How to speedup used-space-filewalker?

pangolin · April 10, 2024, 7:36pm

The used-space-filewalker is now running for 7 days. Not a big surprise since this is my slowest node when it comes to IO performance (external USB case). I wonder if it could benefit from moving the databases to ssd? Or is it mostly IO limited?

arrogantrabbit · April 10, 2024, 7:42pm

It’s not OR, it’s AND.

Advice is the same as in all previous threads on the same topic. Disable atime updates, disable sync writes, increase amount of available ram, use performant filesystem that can take advantage of that.

Or do nothing, because who cares how long does it run for, if this is a separate pool and does not affect anything else. ?

Roxor · April 10, 2024, 7:44pm

The best you may be able to hope for is a resumeable filewalker… so it doesn’t restart from-scratch any time it may get interrupted.

pangolin · April 10, 2024, 7:53pm

I can not change the file system (NTFS) and moving this node (11 TB) would take forever. So the only thing I can change is the database location.

DIRECTIONS: In the thread on speeding up the used-space-filewalker, why is pangolin not surprised that it has been running for 7 days? Answer in one sentence.

SUPPLIED RECORDS:
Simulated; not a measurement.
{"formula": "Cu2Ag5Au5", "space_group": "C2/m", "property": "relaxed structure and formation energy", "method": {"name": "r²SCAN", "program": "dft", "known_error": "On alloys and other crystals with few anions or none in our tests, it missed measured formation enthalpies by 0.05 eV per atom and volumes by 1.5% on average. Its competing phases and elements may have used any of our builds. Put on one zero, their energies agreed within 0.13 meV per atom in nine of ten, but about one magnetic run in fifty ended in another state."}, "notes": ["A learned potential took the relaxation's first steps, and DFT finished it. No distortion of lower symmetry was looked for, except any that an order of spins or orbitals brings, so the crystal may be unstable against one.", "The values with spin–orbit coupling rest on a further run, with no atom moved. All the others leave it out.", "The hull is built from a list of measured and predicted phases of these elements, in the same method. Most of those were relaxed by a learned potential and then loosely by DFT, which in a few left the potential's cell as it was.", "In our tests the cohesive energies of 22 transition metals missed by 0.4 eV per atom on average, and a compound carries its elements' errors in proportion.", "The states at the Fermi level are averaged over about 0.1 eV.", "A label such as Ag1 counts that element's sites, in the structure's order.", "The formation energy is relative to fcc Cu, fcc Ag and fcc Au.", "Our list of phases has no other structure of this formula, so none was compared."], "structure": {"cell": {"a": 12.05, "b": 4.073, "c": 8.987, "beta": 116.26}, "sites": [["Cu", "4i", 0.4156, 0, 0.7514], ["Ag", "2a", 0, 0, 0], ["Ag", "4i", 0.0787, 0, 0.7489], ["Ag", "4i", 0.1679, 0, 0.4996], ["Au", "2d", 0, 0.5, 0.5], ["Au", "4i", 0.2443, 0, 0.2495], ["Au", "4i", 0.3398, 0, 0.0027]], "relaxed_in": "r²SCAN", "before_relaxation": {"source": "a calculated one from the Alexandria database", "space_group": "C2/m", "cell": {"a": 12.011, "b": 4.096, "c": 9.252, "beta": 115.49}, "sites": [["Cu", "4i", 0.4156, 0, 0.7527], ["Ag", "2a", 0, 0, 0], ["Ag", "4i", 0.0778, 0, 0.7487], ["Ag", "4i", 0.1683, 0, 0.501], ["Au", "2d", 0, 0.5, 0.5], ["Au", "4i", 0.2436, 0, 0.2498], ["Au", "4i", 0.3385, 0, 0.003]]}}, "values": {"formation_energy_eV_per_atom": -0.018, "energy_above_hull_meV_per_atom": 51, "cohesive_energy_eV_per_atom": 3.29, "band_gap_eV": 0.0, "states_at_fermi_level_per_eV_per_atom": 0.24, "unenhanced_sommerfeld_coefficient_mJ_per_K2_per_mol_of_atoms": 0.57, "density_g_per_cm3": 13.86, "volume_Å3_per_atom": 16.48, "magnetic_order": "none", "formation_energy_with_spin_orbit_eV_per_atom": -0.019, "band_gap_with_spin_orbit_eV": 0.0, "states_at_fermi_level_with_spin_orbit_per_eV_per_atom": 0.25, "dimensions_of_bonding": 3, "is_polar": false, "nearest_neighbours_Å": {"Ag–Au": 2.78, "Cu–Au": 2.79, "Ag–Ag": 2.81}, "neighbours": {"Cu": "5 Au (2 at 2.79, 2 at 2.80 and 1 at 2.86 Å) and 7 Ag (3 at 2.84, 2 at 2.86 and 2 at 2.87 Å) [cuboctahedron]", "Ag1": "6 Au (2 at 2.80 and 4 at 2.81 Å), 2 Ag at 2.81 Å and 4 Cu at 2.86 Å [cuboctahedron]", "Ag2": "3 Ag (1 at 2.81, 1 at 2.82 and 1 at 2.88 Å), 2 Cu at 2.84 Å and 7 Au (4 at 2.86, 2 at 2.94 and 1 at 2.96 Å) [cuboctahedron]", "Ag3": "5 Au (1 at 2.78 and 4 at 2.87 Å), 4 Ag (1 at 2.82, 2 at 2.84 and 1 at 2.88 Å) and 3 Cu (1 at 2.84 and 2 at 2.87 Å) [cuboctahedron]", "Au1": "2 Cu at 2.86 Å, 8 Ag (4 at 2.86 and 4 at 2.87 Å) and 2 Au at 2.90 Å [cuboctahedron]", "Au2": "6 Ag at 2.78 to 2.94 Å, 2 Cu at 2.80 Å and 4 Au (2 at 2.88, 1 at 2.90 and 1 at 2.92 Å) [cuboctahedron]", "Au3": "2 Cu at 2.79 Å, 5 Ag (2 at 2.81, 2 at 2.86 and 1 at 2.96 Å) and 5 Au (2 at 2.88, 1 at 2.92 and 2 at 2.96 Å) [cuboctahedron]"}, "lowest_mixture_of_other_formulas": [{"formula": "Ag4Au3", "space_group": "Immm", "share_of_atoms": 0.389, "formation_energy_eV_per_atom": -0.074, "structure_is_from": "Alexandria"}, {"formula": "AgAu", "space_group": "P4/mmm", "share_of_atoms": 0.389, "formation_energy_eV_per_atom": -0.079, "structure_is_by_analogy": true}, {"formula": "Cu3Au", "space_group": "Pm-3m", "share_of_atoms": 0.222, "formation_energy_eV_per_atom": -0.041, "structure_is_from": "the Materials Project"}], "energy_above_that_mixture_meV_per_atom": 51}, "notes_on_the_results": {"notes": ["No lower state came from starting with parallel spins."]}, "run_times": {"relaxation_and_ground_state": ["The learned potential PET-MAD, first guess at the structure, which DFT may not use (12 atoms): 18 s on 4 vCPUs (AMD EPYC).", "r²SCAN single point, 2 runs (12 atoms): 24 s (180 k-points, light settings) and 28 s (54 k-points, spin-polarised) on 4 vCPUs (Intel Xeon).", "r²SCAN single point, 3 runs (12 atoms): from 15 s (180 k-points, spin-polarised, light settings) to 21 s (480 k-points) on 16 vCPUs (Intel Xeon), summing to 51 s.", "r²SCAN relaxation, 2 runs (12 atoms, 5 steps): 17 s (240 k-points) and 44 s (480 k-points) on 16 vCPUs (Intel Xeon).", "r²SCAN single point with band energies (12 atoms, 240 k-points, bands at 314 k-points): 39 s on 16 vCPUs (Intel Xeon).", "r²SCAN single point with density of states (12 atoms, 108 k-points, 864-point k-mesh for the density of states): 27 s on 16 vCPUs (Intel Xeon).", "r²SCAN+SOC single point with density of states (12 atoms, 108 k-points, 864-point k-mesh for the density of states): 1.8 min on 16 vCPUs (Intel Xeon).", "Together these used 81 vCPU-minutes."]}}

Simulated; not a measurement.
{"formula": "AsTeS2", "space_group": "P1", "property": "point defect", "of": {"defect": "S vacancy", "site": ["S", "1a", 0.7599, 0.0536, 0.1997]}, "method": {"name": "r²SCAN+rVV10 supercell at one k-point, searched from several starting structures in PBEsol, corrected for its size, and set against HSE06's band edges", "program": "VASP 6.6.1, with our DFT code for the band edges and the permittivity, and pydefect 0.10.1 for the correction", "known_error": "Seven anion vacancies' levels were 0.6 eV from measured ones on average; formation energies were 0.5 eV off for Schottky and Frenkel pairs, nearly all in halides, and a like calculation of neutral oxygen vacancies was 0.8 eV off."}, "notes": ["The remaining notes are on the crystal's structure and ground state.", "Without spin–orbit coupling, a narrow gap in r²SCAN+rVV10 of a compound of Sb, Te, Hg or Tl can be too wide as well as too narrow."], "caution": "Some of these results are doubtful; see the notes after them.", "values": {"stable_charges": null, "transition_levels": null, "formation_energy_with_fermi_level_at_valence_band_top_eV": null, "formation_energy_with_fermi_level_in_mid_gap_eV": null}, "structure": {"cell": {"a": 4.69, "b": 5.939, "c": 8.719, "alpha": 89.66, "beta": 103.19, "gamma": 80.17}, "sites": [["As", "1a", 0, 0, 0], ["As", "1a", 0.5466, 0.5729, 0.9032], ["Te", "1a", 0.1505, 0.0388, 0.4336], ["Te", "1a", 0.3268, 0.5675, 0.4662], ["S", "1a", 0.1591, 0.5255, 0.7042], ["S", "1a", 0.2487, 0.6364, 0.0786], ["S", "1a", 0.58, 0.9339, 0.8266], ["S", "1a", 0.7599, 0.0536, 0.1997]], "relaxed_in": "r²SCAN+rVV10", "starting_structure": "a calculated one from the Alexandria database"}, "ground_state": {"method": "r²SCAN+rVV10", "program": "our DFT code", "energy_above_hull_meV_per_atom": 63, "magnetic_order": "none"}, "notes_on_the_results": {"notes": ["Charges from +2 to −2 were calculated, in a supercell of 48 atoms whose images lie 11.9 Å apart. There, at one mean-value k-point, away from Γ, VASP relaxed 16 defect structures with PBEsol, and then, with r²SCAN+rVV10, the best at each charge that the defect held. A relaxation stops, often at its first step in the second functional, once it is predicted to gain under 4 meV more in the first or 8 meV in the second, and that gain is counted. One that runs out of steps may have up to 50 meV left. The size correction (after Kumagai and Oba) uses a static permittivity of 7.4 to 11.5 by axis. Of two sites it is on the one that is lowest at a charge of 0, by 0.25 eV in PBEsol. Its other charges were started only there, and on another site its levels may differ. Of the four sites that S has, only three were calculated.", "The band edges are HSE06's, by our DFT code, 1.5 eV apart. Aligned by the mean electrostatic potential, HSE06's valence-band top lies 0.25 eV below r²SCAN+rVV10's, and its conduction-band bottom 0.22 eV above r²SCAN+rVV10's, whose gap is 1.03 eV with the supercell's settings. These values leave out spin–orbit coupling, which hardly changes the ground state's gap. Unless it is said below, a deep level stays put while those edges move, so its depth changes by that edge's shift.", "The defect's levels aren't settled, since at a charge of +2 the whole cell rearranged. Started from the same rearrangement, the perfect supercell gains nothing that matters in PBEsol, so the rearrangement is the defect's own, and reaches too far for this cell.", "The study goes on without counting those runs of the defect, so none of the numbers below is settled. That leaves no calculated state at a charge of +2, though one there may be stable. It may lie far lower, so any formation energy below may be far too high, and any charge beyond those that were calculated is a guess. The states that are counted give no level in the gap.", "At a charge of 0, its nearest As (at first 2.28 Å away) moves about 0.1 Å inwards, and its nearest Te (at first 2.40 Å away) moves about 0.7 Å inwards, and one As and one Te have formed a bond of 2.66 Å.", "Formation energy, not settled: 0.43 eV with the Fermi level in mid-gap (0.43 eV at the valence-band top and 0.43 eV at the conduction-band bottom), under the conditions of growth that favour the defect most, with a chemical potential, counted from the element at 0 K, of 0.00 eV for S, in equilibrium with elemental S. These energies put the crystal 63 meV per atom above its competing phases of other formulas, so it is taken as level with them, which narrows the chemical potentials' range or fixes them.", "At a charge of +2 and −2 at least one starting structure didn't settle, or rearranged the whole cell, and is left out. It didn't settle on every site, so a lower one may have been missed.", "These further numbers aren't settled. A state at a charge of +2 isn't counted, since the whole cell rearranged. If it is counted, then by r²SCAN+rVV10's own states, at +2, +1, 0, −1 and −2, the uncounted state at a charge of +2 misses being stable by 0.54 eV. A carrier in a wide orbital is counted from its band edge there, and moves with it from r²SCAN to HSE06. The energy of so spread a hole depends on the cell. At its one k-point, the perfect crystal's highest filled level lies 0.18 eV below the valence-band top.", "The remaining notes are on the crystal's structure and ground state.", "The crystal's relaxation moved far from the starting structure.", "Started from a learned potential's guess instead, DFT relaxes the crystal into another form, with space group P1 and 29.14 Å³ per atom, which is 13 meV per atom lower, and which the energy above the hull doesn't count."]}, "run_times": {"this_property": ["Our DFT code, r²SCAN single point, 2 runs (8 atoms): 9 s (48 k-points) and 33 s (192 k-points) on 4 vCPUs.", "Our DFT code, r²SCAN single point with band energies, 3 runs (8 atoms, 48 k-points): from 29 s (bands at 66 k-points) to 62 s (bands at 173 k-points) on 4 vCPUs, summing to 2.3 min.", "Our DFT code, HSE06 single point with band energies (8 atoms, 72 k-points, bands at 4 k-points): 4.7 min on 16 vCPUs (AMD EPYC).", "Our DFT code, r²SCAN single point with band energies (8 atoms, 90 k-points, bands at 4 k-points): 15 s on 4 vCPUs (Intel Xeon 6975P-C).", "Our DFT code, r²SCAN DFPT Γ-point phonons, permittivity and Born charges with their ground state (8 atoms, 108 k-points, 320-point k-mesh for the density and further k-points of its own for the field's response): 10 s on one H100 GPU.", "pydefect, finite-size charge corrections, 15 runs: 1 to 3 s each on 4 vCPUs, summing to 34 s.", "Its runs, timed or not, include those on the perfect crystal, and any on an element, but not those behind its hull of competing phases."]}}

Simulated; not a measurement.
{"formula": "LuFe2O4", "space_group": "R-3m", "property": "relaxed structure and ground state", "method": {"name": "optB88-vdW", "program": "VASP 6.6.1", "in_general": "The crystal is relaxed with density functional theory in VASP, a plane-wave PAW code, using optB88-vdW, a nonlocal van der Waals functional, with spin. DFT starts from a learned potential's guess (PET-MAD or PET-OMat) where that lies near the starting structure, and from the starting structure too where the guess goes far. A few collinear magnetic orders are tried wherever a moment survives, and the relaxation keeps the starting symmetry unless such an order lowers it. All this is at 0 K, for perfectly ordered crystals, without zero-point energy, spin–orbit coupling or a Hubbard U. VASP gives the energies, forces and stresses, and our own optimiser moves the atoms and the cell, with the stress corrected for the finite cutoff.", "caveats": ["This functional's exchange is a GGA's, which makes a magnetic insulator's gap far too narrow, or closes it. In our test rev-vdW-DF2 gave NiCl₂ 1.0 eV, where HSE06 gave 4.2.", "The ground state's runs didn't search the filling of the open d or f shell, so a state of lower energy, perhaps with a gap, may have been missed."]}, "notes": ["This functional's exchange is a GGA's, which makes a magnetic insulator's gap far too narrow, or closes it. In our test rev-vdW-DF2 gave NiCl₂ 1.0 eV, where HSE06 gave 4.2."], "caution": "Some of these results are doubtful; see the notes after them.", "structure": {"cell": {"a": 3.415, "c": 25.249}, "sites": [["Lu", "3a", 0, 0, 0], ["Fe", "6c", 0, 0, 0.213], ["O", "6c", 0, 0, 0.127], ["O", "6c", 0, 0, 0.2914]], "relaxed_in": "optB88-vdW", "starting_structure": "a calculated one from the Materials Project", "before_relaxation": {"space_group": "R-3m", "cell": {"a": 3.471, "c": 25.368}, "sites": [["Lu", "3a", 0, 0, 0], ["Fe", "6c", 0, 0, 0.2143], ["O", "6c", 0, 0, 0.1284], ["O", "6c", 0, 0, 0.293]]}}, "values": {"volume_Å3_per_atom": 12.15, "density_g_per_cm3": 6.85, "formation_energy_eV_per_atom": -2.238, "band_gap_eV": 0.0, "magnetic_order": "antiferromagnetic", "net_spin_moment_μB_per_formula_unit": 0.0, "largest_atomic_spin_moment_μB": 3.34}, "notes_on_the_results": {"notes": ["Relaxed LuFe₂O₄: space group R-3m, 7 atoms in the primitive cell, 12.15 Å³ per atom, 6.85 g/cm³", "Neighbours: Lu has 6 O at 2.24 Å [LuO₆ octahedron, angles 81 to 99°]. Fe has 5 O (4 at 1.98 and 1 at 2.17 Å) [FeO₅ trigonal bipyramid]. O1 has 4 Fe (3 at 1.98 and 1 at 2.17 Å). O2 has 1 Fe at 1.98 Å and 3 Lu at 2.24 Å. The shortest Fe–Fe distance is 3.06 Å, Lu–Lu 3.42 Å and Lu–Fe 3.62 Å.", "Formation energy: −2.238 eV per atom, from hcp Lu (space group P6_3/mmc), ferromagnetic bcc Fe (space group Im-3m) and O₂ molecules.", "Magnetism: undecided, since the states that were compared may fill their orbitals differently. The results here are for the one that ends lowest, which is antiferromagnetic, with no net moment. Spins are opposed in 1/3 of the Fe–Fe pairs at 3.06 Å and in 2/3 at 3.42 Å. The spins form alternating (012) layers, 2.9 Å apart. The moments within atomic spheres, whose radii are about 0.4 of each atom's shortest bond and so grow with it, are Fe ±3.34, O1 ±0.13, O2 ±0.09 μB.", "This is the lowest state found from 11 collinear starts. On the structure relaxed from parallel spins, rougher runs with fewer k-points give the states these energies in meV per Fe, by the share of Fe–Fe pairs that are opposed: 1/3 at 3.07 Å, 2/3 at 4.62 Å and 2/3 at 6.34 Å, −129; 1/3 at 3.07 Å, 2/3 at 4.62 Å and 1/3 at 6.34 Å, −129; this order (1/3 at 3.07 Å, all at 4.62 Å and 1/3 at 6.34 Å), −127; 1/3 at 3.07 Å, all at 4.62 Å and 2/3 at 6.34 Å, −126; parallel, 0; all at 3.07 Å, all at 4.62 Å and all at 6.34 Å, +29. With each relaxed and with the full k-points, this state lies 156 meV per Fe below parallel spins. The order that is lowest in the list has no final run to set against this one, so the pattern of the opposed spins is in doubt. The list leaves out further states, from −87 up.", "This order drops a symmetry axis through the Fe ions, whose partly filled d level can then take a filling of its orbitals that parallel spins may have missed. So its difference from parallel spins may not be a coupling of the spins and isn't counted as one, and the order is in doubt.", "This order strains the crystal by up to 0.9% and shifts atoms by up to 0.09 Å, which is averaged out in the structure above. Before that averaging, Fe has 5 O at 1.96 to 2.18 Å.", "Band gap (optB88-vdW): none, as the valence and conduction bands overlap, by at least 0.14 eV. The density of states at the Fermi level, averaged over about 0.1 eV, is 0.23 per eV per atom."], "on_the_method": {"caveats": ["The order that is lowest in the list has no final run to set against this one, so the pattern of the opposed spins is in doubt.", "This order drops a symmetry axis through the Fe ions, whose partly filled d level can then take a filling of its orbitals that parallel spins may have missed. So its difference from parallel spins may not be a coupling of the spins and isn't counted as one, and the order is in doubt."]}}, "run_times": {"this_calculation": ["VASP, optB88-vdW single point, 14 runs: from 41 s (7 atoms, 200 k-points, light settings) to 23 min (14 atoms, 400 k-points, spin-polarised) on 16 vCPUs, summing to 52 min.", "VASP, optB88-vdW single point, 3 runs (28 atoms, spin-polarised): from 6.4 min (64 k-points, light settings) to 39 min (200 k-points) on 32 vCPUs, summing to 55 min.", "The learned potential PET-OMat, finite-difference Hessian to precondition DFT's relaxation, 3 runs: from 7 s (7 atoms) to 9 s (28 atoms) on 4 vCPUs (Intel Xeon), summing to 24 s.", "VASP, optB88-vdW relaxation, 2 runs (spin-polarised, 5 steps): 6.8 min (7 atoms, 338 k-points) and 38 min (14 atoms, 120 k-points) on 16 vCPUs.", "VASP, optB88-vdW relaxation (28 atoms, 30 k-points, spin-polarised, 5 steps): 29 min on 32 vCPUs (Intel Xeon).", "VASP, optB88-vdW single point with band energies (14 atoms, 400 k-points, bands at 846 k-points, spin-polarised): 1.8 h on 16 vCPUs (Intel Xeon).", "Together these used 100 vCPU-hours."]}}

EXERCISE RESULT: The node is pangolin's slowest when it comes to IO performance, as it is in an external USB case.